It’s better to look at it as implicit subject derivation rather than some hidden “IT”. What your explanation misses is that the subject derives itself from the topic if it is not explicitly stated. The derived subject from the topic in that sentence would thus be a personal pronoun, not an object pronoun (Not to mention the fact that, in English, using object pronouns when in relation to people is extremely unnatural and rude, a heavy nuance that did not originally exist in the Japanese text and thus, is an improper literal translation.) So the most literal translation would be “As for me, = MacFinch.” which covers the pronoun and post-positional topic particle and then the name and the copula だ. An alternative translation for this that combines both Japanese and English grammar structures is “As for me, I am Macbeth.”
The “As for A” structure is taught in this way to help conceptualize that the topic exists beyond the scope of the subject. When a topic is stated as such in Japanese, it does not have to be restated again and again as subject pronouns like English does which does not have topics in the way that Japanese does, or at least if they do, they are very situational or unnatural and thus nowhere near as versatile. English does not have this kind of topic marker, only subject markers. Thus the translation “I am MacFinch” is considering and prioritizing natural English and taking the derived subject, which is what is stated in the topic, then throwing out the topic as it now only contains redundant information that isn’t necessary to reiterate to keep the English natural.
In essence, the translation of “AはBだ。
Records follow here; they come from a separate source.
First-principles data

At the DFT (r2SCAN) level, Co₂NiPt₇Pd₂ in I4mm, No. 107 shows a ΔE_f of -0.09 eV atom⁻¹.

DFT results

- Sc5CoGa4 in P4/mmm: DFT-HSE06 (remark: doubtful: it includes the strain energy of another functional's geometry) formation energy -0.64 eV/atom
- zirconium chromium arsenide (Zr$_6$CrAs$_2$) in P$\bar{6}$2m: DFT-r2SCAN formation energy -0.64 eV/atom
- GeHfO$_8$Sn$_2$ in Cmmm: DFT-r2SCAN formation energy -2.34 eV/atom
- MgGeIn2O5 in P3m1: DFT-HSE06 (remark: doubtful: it includes the strain energy of another functional's geometry) formation energy -1.48 eV/atom
- AlGa$_4$InN$_8$Y$_2$ in Amm2: DFT (LDA) (remark: doubtful: it includes the strain energy of another functional's geometry) formation energy -0.90 eV/atom
- scandium nickel aluminum oxide (Sc$_2$NiAlO$_6$) in R3: optB88-vdW (remark: doubtful: it includes the strain energy of another functional's geometry) formation energy -3.00 eV/atom
- lutetium gallium chloride (LuGaCl$_6$) in C2: r2SCAN+D3(BJ) formation energy -1.95 eV/atom
- Pb5STe4 in R-3m: DFT-PBEsol formation energy -0.40 eV/atom
- UPdPt4 in F-43m: DFT-r2SCAN formation energy -0.60 eV/atom
- C14H10N4Se4 in P-1: HSE06+D3(BJ) (remark: doubtful: it includes the strain energy of another functional's geometry) formation energy 0.18 eV/atom
- Al$_2$Fe$_2$Ir$_2$MnTi in I$\bar{4}$: rMS-RPBEl (remark: doubtful: it includes the strain energy of another functional's geometry) formation energy -0.59 eV/atom
- Hf4CoSe8 in C2/m: DFT-PBEsol formation energy -1.17 eV/atom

” to “A is B.” is deriving the subject from the topic and then dropping the topic to keep the English translation natural without losing information or giving it a nuance that didn’t exist in the original Japanese sentence.
This is thrice as long as I was expecting it to be so my takeaway here is that it’s important to understand that some translations exist in the way they do to help conceptualize ideas rather than to be a gold standard for how some sentence structures should be translated, implying that other translations are wrong when in reality they’re serving a different purpose.